Context-Aware Automated Passenger Counting Data Denoising
This work addresses data quality issues for public transport operators and authorities, enabling better ridership estimation and network optimization, but it is incremental as it builds on existing denoising techniques with additional constraints.
The paper tackles the problem of noisy Automatic Passenger Counting (APC) data in public transportation by proposing a denoising algorithm based on constrained integer linear optimization, which improves robustness and accuracy compared to other methods as assessed on real and simulated data from French networks.

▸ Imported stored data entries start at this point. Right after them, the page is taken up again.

- monoclinic Pt2Co5 (C2/m): HSE06 hybrid DFT calculated band-gap energy 0.0 eV
- tetragonal GaZn2Hf5 (I4/mmm): r2SCAN meta-GGA calculated band-gap energy 0.0 eV
- CoPt2Al4 (R-3m): LDA (VWN) calculated band-gap energy 0.0 eV
- CdZn2Se2Te (P3m1), (11-20) surface, 4.2 Å film: HSE06 hybrid DFT calculated band-gap energy 3.1 eV
- InAu3Sn3 (R-3), (10-11) surface, 13.1 Å film: r2SCAN+SOC calculated band-gap energy 0.0 eV
- Ba6PtNi (P-31c), (10-10) surface, 13.2 Å film: HSE06 hybrid DFT calculated band-gap energy 0.0 eV
- hexagonal SnZr4C2Se (P-6m2), (11-20) slab, film thickness 8.5 Å: HSE03 calculated band-gap energy 0.0 eV
- monoclinic ordered AlP0.4As0.6 (C2), (100) slab, film thickness 17.7 Å: r2SCAN meta-GGA calculated band-gap energy 0.6 eV
- CoPt2 (I41/amd), (001) surface, 5.7 Å film: DFT (PBEsol) calculated band-gap energy 0.0 eV
- monoclinic GaLa3Si (P2_1/m): HSEsol+SOC calculated band-gap energy 0.0 eV
- monoclinic InCuPd4 (C2/m): DFT (PBEsol) calculated band-gap energy 0.0 eV
- cubic SrBa2SeO6 (Fm-3m): HSE06 hybrid DFT calculated band-gap energy 4.8 eV
- tetragonal AuRhSr2N (P4/mmm): PBEsol+DMFT calculated band-gap energy 0.0 eV
- LaYZn4Ga4 (Cmmm): AM05 calculated band-gap energy 0.0 eV
- orthorhombic ZnHgBeTe3 (Imm2), (010) slab, film thickness 6.4 Å: sX-LDA calculated band-gap energy 1.5 eV
- monoclinic SnY4SbSe2 (P2/m): DFT-LDA calculated band-gap energy 0.0 eV
- orthorhombic Cd2Li2RbCsTe4 (C222): PBEsol+D3 calculated band-gap energy 1.5 eV
- orthorhombic CoB (Cmcm): HISS calculated band-gap energy 0.0 eV; vs experimental value: CoB (Pnma): band gap 0 eV (a metal, no gap)
- orthorhombic CoTeO3 (Pnma): r2SCAN+rVV10 (remark: not the ground state) calculated band-gap energy 1.4 eV
- tetragonal AlFe2Ti3 (P4/mmm), (101) slab, film thickness 5.6 Å: DFT (PBEsol) calculated band-gap energy 0.0 eV
- orthorhombic PtFeTi2N (Cmmm): DFT (PBEsol) (remark: doubtful: it relaxed to a cell whose proportions differ from the given one's by over 8%) calculated band-gap energy 0.0 eV
- cubic AlCuIrHf (F-43m), (110) slab, film thickness 4.4 Å: DFT (PBEsol) calculated band-gap energy 0.0 eV
- tetragonal Zn4Pd5Sc (P4/mmm), (101) slab, film thickness 9.3 Å: HISS calculated band-gap energy 0.0 eV
- monoclinic Ag5Pt7 (P2/m), (100) slab, film thickness 11.9 Å: r2SCAN meta-GGA calculated band-gap energy 0.0 eV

Simulation summary

DFT (LDA) gives a 2D slab of Br2NbP2Sc [Pm] (3 layers) (remark: doubtful) a conduction band minimum below the vacuum level of 5.1 eV.

DFT-HSE06 predicts that a (11-20)-oriented surface of Al2GaSb3 [P3m1] (6.5 Å film) has a conduction band minimum below the vacuum level of 4.7 eV.

DFT-PBE gives a (11-20)-oriented surface of Co2NbSb2Sc [R3m] (8.3 Å film) a conduction band minimum below the vacuum level of 4.0 eV.

DFT-r2SCAN gives the (100) surface of ZrO2 [Pca21] (5.3 Å film) (remark: doubtful: the cells may differ in a second way, such as a distortion that only some of them made, so their differences needn't come from the stated change) a conduction band minimum below the vacuum level of 3.4 eV. Experimentally, ZrO2 (phase not stated) has an electron affinity of 2.4 eV.

DFT (LDA) gives a (11-20)-oriented surface of Ca2IP [R-3m] (12.9 Å film) a conduction band minimum below the vacuum level of 2.7 eV.

DFT-PBE gives a (11-20)-oriented surface of AlO4ScZn [R3m] (8.0 Å film) a conduction band minimum below the vacuum level of 2.3 eV.

DFT-PBE predicts that the (110) surface of SiO2 [C2221] (13.2 Å film) has a conduction band minimum below the vacuum level of 4.9 eV. When SiO2 (amorphous) is measured, the electron affinity is 0.9 eV (298 K).

DFT (LDA) predicts that a (11-20)-oriented surface of CdPbSeTe [R3m] (4.3 Å film) has a conduction band minimum below the vacuum level of 3.7 eV.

First-principles data

Sc2 Zr1 (R32, rhombohedral)
functional: r2SCAN
interband imaginary permittivity ε″ at 3 eV: 13
interband imaginary permittivity ε″ at 5 eV: 5.0

Br1 Cs1 Hg1 (Fmmm, orthorhombic)
functional: r2SCAN+rVV10
heat of formation: -1.22 eV per atom

Al2 Ge1 Pt8 (C2/m, monoclinic)
functional: r2SCAN
real permittivity ε′ at 633 nm: -5.2
imaginary part of the dielectric function at 633 nm: 22

Ga1 Se4 Te4 V4 (F-43m, cubic)
functional: r2SCAN
centre of gravity of the occupied Te 5s states with respect to the top of the valence band: -11.53 eV
electron occupation of the 5p subshell per tellurium atom: 4.3
centre of gravity of the occupied Te 5p states with respect to the top of the valence band: -3.02 eV
electron occupation of the 4p subshell per selenium atom: 4.4
centre of gravity of the occupied Se 4p states with respect to the top of the valence band: -3.55 eV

Computed values

Crystal & Symmetry & Case & Method & Result \\
\hline
SmCe & P4/mmm & - & PBEsol & formation energy 0.16 eV/atom \\
VSnZrSe6 & P3m1 & - & rev-vdW-DF2 & magnetic moment 0.12 μB/atom \\
ordered Hf0.5Zr0.5S2 & P-3m1 & external pressure of 4 GPa & PBE0@PBE & calculated band gap 1.80 eV \\
MgRhP2 & R3m & - & SevenNet-l3i5 (machine-learned potential) & lowest optical phonon at the zone centre (negative if imaginary) 81.69 cm⁻¹ \\
MgAuP & Pnma & - & PBE & volume 17.9 Å³/atom \\
ordered PbZr0.5Ti0.5O3 & P4/mmm & external pressure of 3 GPa & PBEsol & calculated smallest direct gap 1.629 eV \\
LaLuSe3 & C2/m & - & PBEsol & volume 27.2 Å³/atom \\
Co2RhPt & P3m1 & on the lattice of Ru2RhPt & PBEsol & magnetic moment 1.11 μB/atom \\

Computed values

PBEsol on HSE06 geometries run on diamond cubic silicon [#227], vacancy next to an In substitutional (V_Si–In_Si), charge 0, spin 1/2, about C2h symmetry, nucleus: Si with 4 Si at 2.36 to 2.38 Å, 3.93 Å from the atom with the most spin, mean of 2 alike (remark: sensitive to the k-mesh) finished: net spin on the atom (in its Voronoi cell) = 0.012 electrons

A reliable and accurate knowledge of the ridership in public transportation networks is crucial for public transport operators and public authorities to be aware of their network's use and optimize transport offering. Several techniques to estimate ridership exist nowadays, some of them in an automated manner. Among them, Automatic Passenger Counting (APC) systems detect passengers entering and leaving the vehicle at each station of its course. However, data resulting from these systems are often noisy or even biased, resulting in under or overestimation of onboard occupancy. In this work, we propose a denoising algorithm for APC data to improve their robustness and ease their analyzes. The proposed approach consists in a constrained integer linear optimization, taking advantage of ticketing data and historical ridership data to further constrain and guide the optimization. The performances are assessed and compared to other denoising methods on several public transportation networks in France, to manual counts available on one of these networks, and on simulated data.